Universal consistency of the $k$-NN rule in metric spaces and Nagata dimension. II
Sushma Kumari, Vladimir G. Pestov
TL;DR
This work probes when the $k$-NN classifier is universally and strongly universally consistent across complete separable metric spaces. It connects learning-theoretic guarantees to geometric/differential properties of the space, notably the Lebesgue–Besicovitch differentiation property and Nagata/de Groot dimensions, extending Stone-type Euclidean results to broader settings. Key contributions include universal and strong universal consistency results in sigma-finite Nagata spaces, non-Archimedean and Nagata-dimension-zero spaces under tailored tie-breaking, and a unified conjecture linking consistency to dimensional and differentiation properties.
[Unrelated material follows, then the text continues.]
Calculations on Sc6BC in P2/c (2 + 2 superlattice) with DFT-PBEsol yield a density of 3.064 g/cm³, a mean nearest-neighbour (NN) spacing of 2.520 Å, a lattice parameter along the a axis of 8.648 Å, a unit cell dimension b of 6.875 Å, a c of 5.605 Å and a β (conventional cell) of 107.9 degrees.
Calculations on rhombohedral PtRh2Ti4 in R-3m, No. 166 with DFT-r2SCAN yield a density of 8.707 g/cm³, a mean nearest-neighbour (NN) spacing of 2.567 Å, a lattice parameter along the a axis of 4.364 Å, a c of 20.55 Å and a Ti–neighbour distance averaged over the 11 closest atoms of 2.827 Å.
Calculations on orthorhombic Hg2Se2TeZn in Cmc21, No. 36 with DFT-r2SCAN yield a density of 7.163 g/cm³, a mean nearest-neighbour (NN) spacing of 2.559 Å, a lattice parameter along the a axis of 12.90 Å, a unit cell dimension b of 7.545 Å, a c of 7.163 Å and a Te–neighbour distance averaged over the 4 closest atoms of 2.734 Å.
With DFT-PBEsol, we obtain for monoclinic Al2CoPt3 in Cm, No. 8 a density of 14.01 g/cm³, a mean nearest-neighbour (NN) spacing of 2.526 Å, a lattice parameter along the a axis of 11.18 Å, a unit cell dimension b of 2.788 Å, a c of 5.431 Å and a β (conventional cell) of 102.0 degrees.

The findings illuminate how metric geometry governs the reliability of $k$-NN in diverse spaces, with the Heisenberg group serving as a pivotal example separating Nagata and de Groot notions. The revised conjecture sets a roadmap for a comprehensive criterion characterizing universal consistency in arbitrary complete separable metric spaces.
Abstract
We continue to investigate the $k$ nearest neighbour ($k$-NN) learning rule in complete separable metric spaces. Thanks to the results of Cérou and Guyader (2006) and Preiss (1983), this rule is known to be universally consistent in every such metric space that is sigma-finite dimensional in the sense of Nagata. Here we show that the rule is strongly universally consistent in such spaces in the absence of ties. Under the tie-breaking strategy applied by Devroye, Györfi, Krzyżak, and Lugosi (1994) in the Euclidean setting, we manage to show the strong universal consistency in non-Archimedian metric spaces (that is, those of Nagata dimension zero). Combining the theorem of Cérou and Guyader with results of Assouad and Quentin de Gromard (2006), one deduces that the $k$-NN rule is universally consistent in metric spaces having finite dimension in the sense of de Groot. In particular, the $k$-NN rule is universally consistent in the Heisenberg group which is not sigma-finite dimensional in the sense of Nagata as follows from an example independently constructed by Korányi and Reimann (1995) and Sawyer and Wheeden (1992).